◆ EXERCISE DIRECTIONS
Which hyphenated words appear in the email excerpt about pg_security? List all of them in order of appearance.

◆ EXCERPTED TEXT

Yes, I think we shoule not ignore upcoming feature, even if it is
not on time of the next release.

> I'm wondering if this problem could be solved with a sort of
> mark-and-sweep garbage collection: add a boolean column `used' to
> pg_security (which I really think out to be renamed to
> pg_selinux_context or something, and make a new table if we someday
> support Trusted Solaris or whatever). Whenever you do an OID lookup
> and find a row that says "false", do a non-transactional update and
> change it to say "true".

It seems to me reference-counter is more preferable than boolean,
at least. But it makes performance pain on writer access when it
is expanded to row-level security.

> Then you can write something which goes through and sets all the rows
> to false and then visits every row of every table in the database and
> forces OID lookups on the security ID of each. When you get done, any
> rows that still say false are unreferenced and can be killed.
>
> Also... even if there are thousands of contexts, it only matters to
> the extent that there is a lot of churn, and I'm not sure whether
> that's something that is expected. Josh Brindle, any thoughts?

Unless the security policy writer got crazy, it would be unrealistic.

◆ DATA SECTION
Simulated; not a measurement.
{"formula": "SrMg2N2", "space_group": "P-3m1", "property": "point defect", "of": {"defect": "S on N's site"}, "method": {"name": "HSE06 supercell at one k-point, with the atoms held where r²SCAN left them after a search in PBEsol, and corrected for its size", "program": "VASP 6.6.1, with our DFT code for the band gap and the permittivities, and pydefect 0.10.1 for the correction", "known_error": "Twenty donors' levels were 0.13 eV from measured ones on average, but the eight deeper than 0.1 eV were 0.3 off and the worst 1.2."}, "notes": ["Charges from +1 to −1 were calculated, in a supercell of 60 atoms whose images lie 9.6 Å apart. There, at one mean-value k-point, away from Γ, VASP relaxed eight defect structures with PBEsol, and then, with r²SCAN, the best at each charge that the defect held. A relaxation stops, often at its first step in the second functional, once it is predicted to gain under 4 meV more in the first or 8 meV in the second, and that gain is counted. One that runs out of steps may have up to 50 meV left. The size correction (after Kumagai and Oba) uses a static permittivity of 14.4 to 19.1 by axis.", "Only the nearest neighbours are listed, so longer bonds may be left out.", "The remaining notes are on the crystal's structure and ground state.", "The gap in r²SCAN is typically 20 to 30% too narrow, by our tests."], "caution": "Some of these results are doubtful; see the notes after them.", "values": {"host_band_gap_eV": 2.91, "stable_charges": [1, 0], "transition_levels": [{"charges": "+1/0", "above_valence_band_eV": 2.9, "below_conduction_band_eV": 0.01, "kind": "shallow donor"}]}, "structure": {"cell": {"a": 3.612, "c": 6.346}, "sites": [["Sr", "1a", 0, 0, 0], ["Mg", "2d", "1/3", "2/3", 0.3694], ["N", "2d", "1/3", "2/3", 0.7195]], "relaxed_in": "r²SCAN", "starting_structure": "a calculated one from the Materials Project"}, "ground_state": {"method": "r²SCAN", "program": "our DFT code", "energy_above_hull_meV_per_atom": 0, "magnetic_order": "none"}, "notes_on_the_results": {"notes": ["VASP then ran HSE06 on two of the defect's structures and on the perfect cell, with the atoms held. Those are the states that were stable in r²SCAN or might become so, and the hybrid hasn't tested any other charge. The valence-band top is the perfect cell's highest level, moved by r²SCAN's step from its k-point to the true top, and the gap of 2.9 eV is HSE06's by our DFT code.", "As the Fermi level rises through the gap, the defect's charge goes from +1 to 0. (+1/0) is shallow: no deeper state of its electron was found, and a hydrogen-like model with a calculated band mass of 0.24 free-electron masses binds it by roughly 0.013 eV. No negative state was found to be stable in the gap.", "Counting from the valence-band top, the study from r²SCAN's energies, in the same gap, has (+1/0) shallow, about 0.013 eV from the conduction-band bottom by a hydrogen-like model.", "At a charge of +1, it has 4 Mg at 2.45 Å and 3 Sr at 2.83 Å, where N had 4 Mg at 2.16 to 2.22 Å and 3 Sr at 2.74 Å.", "In HSE06 some of the charge is in a band at a charge of 0, so that state is left out.", "At a charge of −1 the extra electrons spread widely from each of the search's usual starting structures that settled in PBEsol, whose conduction band lies too low. So four distorted starting structures were relaxed again at a k-point where that band lies 0.12 eV higher. None gave a settled structure with those electrons localised in the gap. A DX centre isn't ruled out.", "These further numbers aren't settled. A state at a charge of 0 isn't counted, since some of the charge is in a band. If it is counted, then by HSE06's own states, at +1 and 0, (+1/0) lies 0.27 eV inside the conduction band. The energy of so spread an electron depends on the cell. At its one k-point, the perfect crystal's lowest empty level lies 0.70 eV above the conduction-band bottom, and the electron gains up to 0.15 eV by exchange with itself.", "A shallow level's depth isn't the hybrid's own, since the model takes its mass and permittivity from the study in r²SCAN. HSE06 often makes so wide a gap too narrow, by a few tenths of an eV or, in the widest, by over 2 eV, so levels may lie further from one edge or both than is given, and one just inside the true gap may be missed."]}, "run_times": {"this_property": ["Our DFT code, r²SCAN single point (5 atoms, 196 k-points): 7 s on 4 vCPUs (Intel Xeon).", "Our DFT code, HSE06 single point with band energies (5 atoms, 196 k-points, bands at 3 k-points): 18 s on 16 vCPUs (AMD EPYC).", "Our DFT code, r²SCAN single point with band energies (5 atoms, 288 k-points, bands at 4 k-points): 7 s on 4 vCPUs (Intel Xeon).", "Our DFT code, r²SCAN DFPT Γ-point phonons, permittivity and Born charges with their ground state (5 atoms, 243 k-points, further k-points of its own for the field's response): 26 s on 4 vCPUs (AMD EPYC).", "pydefect, finite-size charge corrections, 8 runs: 2 to 3 s each on 4 vCPUs (AMD EPYC), summing to 18 s.", "Its runs, timed or not, include those on the perfect crystal, and the semilocal search for the defect's structures."]}}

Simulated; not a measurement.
{"formula": "In2S3", "space_group": "I4_1/amd", "property": "point defect", "of": {"defect": "P on S's site", "site": ["S", "16h", 0, 0.0217, 0.4129]}, "method": {"name": "r²SCAN supercell at one k-point, searched from several starting structures in PBEsol, corrected for its size, and set against HSE06's band edges", "program": "VASP 6.6.1, with our DFT code for the band edges and the permittivity, and pydefect 0.10.1 for the correction", "known_error": "Twenty-four acceptors' levels were 0.26 eV from measured ones on average, and mostly too deep; formation energies were 0.5 eV off for Schottky and Frenkel pairs, nearly all in halides, and a like calculation of neutral oxygen vacancies was 0.8 eV off."}, "notes": ["The remaining notes are on the crystal's structure and ground state.", "The gap in r²SCAN is typically 20 to 30% too narrow, by our tests."], "structure": {"origin_choice": 2, "cell": {"a": 7.678, "c": 32.653}, "sites": [["In", "8c", 0, 0, 0], ["In", "8e", 0, 0.25, 0.2045], ["In", "16h", 0, 0.018, 0.6679], ["S", "16h", 0, 0.0066, 0.7493], ["S", "16h", 0, 0.0118, 0.0778], ["S", "16h", 0, 0.0217, 0.4129]], "relaxed_in": "r²SCAN", "starting_structure": "a measured one from the Crystallography Open Database"}, "values": {"host_band_gap_eV": 1.87, "stable_charges": [1, 0, -1], "transition_levels": [{"charges": "+1/0", "above_valence_band_eV": 0.36, "below_conduction_band_eV": 1.51}, {"charges": "0/-1", "above_valence_band_eV": 0.64, "below_conduction_band_eV": 1.23}], "formation_energy_with_fermi_level_at_valence_band_top_eV": {"+1": 1.21, "0": 1.57, "-1": 2.21}, "formation_energy_with_fermi_level_in_mid_gap_eV": 1.27, "growth_for_these_energies": {"favours_the_defect": "most", "chemical_potentials_from_elements_at_0_K_eV": {"P": 0.0, "S": -0.77}, "in_equilibrium_with": ["elemental P", "solid InP from the Materials Project"]}, "unpaired_electrons": {"+1": 2, "0": 1, "-1": 0}, "capture_of_a_carrier": {"charge_before": 0, "captures": "electron", "zero_phonon_line_eV": 1.23, "relaxation_energy_eV": 0.34, "mean_phonon_energy_meV": 27, "huang_rhys_factor": 12.4, "classical_barrier_to_nonradiative_capture_eV": 0.59, "emission_peak_if_radiative_eV": 0.89, "emission_width_at_300_K_eV": 0.33}}, "ground_state": {"method": "r²SCAN", "program": "our DFT code", "energy_above_hull_meV_per_atom": 0, "magnetic_order": "none"}, "notes_on_the_results": {"notes": ["Charges from +1 to −1 were calculated, in a supercell of 80 atoms whose images lie 10.9 Å apart. There, at one mean-value k-point, away from Γ, VASP relaxed eleven defect structures with PBEsol, and then, with r²SCAN, the best at each charge that the defect held. A relaxation stops, often at its first step in the second functional, once it is predicted to gain under 4 meV more in the first or 8 meV in the second, and that gain is counted. One that runs out of steps may have up to 50 meV left. The size correction (after Kumagai and Oba) uses a static permittivity of 12.2 to 12.8 by axis. Of three sites it is on the one that is lowest at a charge of −1, by 0.27 and 0.61 eV in PBEsol. Its other charges were started only there, and on another site its levels may differ.", "Aligned by the mean electrostatic potential, HSE06's valence-band top lies 0.39 eV below r²SCAN's, and its conduction-band bottom 0.08 eV above r²SCAN's, whose gap is 1.40 eV with the supercell's settings. Unless it is said below, a deep level stays put while those edges move, so its depth changes by that edge's shift.", "At a charge of −1, it has 4 In at 2.48 to 2.58 Å, where S had 4 In at 2.49 to 2.71 Å. At a charge of 0, with one unpaired electron and 41% of the atoms' spin on one P, it has 4 In at 2.51 to 2.73 Å, where S had 4 In at 2.49 to 2.71 Å. At a charge of +1, with two unpaired electrons and 47% of the atoms' spin on one P, it has 4 In at 2.54 to 2.83 Å, where S had 4 In at 2.49 to 2.71 Å.", "At a charge of 0 the defect can capture an electron from the conduction-band bottom, which frees 1.23 eV. The atoms then move, by 2.7 amu^½ Å in mass-weighted distance, and give 0.34 eV to phonons, so the emission peaks at 0.89 eV. Of that relaxation, 0.11 eV is the correction for the cell's size, mostly for the ions' polarisation beyond it. The motion and its forces are only those within the cell. By the forces that set off that motion, the phonons' mean energy is 27 meV, and so the Huang–Rhys factor is 12. That makes the band 0.23 eV wide at half its height in the cold, and 0.33 eV at 300 K. The two states' parabolas cross 0.59 eV up, which is the classical barrier to capture without light. Any error in HSE06's gap passes into these energies. Stiff modes rule the phonons' mean energy, so the Huang–Rhys factor is a lower bound. In our tests in GaN, this method's emission peaks were 0.15 to 0.9 eV too low.", "The level (+1/0) lies inside r²SCAN's own valence band, and would leave the gap if it moved with that edge to HSE06's. By this method, the last hole at a charge of +1 is bound hardly more deeply, if at all, than one that traps itself in the perfect crystal, which gains 0.33 eV with its self-interaction avoided. So it may belong or pass to the host, and that charge may not be stable. Each charge's spin was chosen at a k-point that splits degenerate levels, and in PBEsol unless another came close there, so a higher one may be the true one. Only the nearest neighbours are listed, so longer bonds may be left out."]}, "run_times": {"this_property": ["Our DFT code, r²SCAN single point (40 atoms, 9 k-points): 25 s on 4 vCPUs (Intel Xeon Platinum 8259CL).", "Our DFT code, HSE06 single point with band energies (40 atoms, 9 k-points, bands at 1 k-point): 75 s on 32 vCPUs (AMD EPYC).", "Our DFT code, r²SCAN single point with band energies (40 atoms, 25 k-points, bands at 4 k-points): 55 s on 4 vCPUs (Intel Xeon Platinum 8259CL).", "Our DFT code, r²SCAN DFPT Γ-point phonons, permittivity and Born charges with their ground state (40 atoms, 25 k-points, further k-points of its own for the field's response): 10 s on one H100 GPU.", "pydefect, finite-size charge corrections, 20 runs: 2 to 7 s each on 4 vCPUs (AMD EPYC), summing to 74 s.", "Its runs, timed or not, include those on the perfect crystal, and any on an element, but not those behind its hull of competing phases."]}}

◆ PROBLEM SOLUTION
mark-and-sweep, non-transactional, reference-counter, row-level